10. An insulative barrier blanket as in claim 9, wherein said thermal insulation core further comprises a secondary thermal liner.

11. An insulative barrier blanket as in claim 9, wherein said thermal insulation core is comprised of a low density, solid-state inorganic compound.

12. An insulative barrier blanket as in claim 9, wherein said high temperature resistant liner layer comprises a nickel alloy.

13. An insulative barrier blanket as in claim 9, wherein said outer protective shell, said thermal insulation core, and said interior protective layer are bonded together by a mechanical means.

14. An insulative barrier blanket as in claim 13, wherein mechanical means is a sewn stitch using an essentially continuous filament.

15. An insulative barrier blanket as in claim 14, wherein said essentially continuous filament comprises a nickel alloy.

16. An insulative barrier blanket as in claim 9, wherein said insulative barrier blanket has insulation properties to a heat source in excess of 500 degrees Fahrenheit.

17. An insulative barrier blanket as in claim 9, wherein said insulative barrier blanket has insulation properties for at least 4000 operational hours.

18. A method for releasably affixing an insulative barrier blanket to an elevated temperature source comprising: wherein said extend end of said spring closure has integral therein a secondary grasp loop; and wherein said insulative barrier blanket has two separate and opposing edges.

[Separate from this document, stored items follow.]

# Properties predicted by machine learning (not simulated directly)

When the (100) surface of TmHf8V2B2P4C8 (Cmm2) is calculated with ML-r²SCAN, the vacuum work function is 4.06 eV.

We ran ML-r2SCAN on a learned potential's paths on U migration by the vacancy mechanism in Tl3Mg2US6 (C2/m) (charge: 1, path: the easiest) and found that its migration barrier Em is 2.07 eV.

We ran ML-r2SCAN+U+rVV10 on lizardite-1T (Mg₃Si₂O₅(OH)₄) and found that its electron band mass is 0.49 m0.

When the (110) surface of TlAlS2 (C2/c) is calculated with ML-r2SCAN+rVV10, the γ_surf is 0.25 J/m².

When Se₅₂Sb₃₁S₁₇ glass is calculated with ML-r2SCAN with HSE06's shift (remark: a learned potential made the glass; this method failed a lab check), the predicted Tauc optical gap is 1.29 eV.

When Gd₃Ta₂Nb₄O₁₂ (R32, no. 155) is calculated with ML-r2SCAN+U, the rigidity modulus is 87 GPa.

When a-Lu₂Hf₂O₇ on top of GaN is calculated with ML-r2SCAN with hybrid band edges (remark: a learned potential made the glass; this method failed a lab check), the conduction-edge offset (Lu₂Hf₂O₇ relative to GaN) is 1.71 eV.

When a crystalline Mo₃ScN₄ electrode on a-ZrO₂, with 7 interfacial O atoms per nm² is calculated with ML-r²SCAN (remark: a learned potential made the glass; this method failed a lab check), the eWF is 4.97 eV.

When a Cr vacancy (V_Cr) in Rb₃NaCr₂O₈ (P1̄, no. 2) (at the allowed chemical potentials that minimize its formation energy) is calculated with ML-r2SCAN with HSE06 band edges (remark: further charges may be stable), the energy of defect formation with the Fermi level at the gap centre is 3.50 eV.

We ran ML-r²SCAN on a Hf₄CuSi₄ contact to GaP(110) and found that its interfacial energy σ is 0.62 J/m².

We ran ML-HSE on KPbTiTaO₆ (R3m, no. 160) and found that its predicted energy gap is 3.52 eV.

When Sn₀.₄₉In₀.₂₇Zn₀.₂₄O₁.₆₂₅ glass is calculated with ML-r2SCAN+rVV10 (remark: a learned potential made the glass), the E is 116 GPa.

a. providing an insulative barrier blanket having at least one spring closure element attached by one end to said insulative barrier blanket and having one end extending away from said attached end, and said insulative barrier blanket having at least one receiving hook fastener affixed thereto,

b. circumscribing an elevated temperature source with said insulative barrier blanket such that said spring closure comes into proximity of said hook fastener,

c. drawing said extended end of said spring closure element to and engaging upon said receiving hook,

19. A method as in claim 18, wherein said spring closure element is affixed to a first separate and opposing edge and said hook fastener is affixed to second separate and opposing edge.

20. A method as in claim 18, wherein said insulative barrier blanket further comprises a seam seal element which bridges across said edges.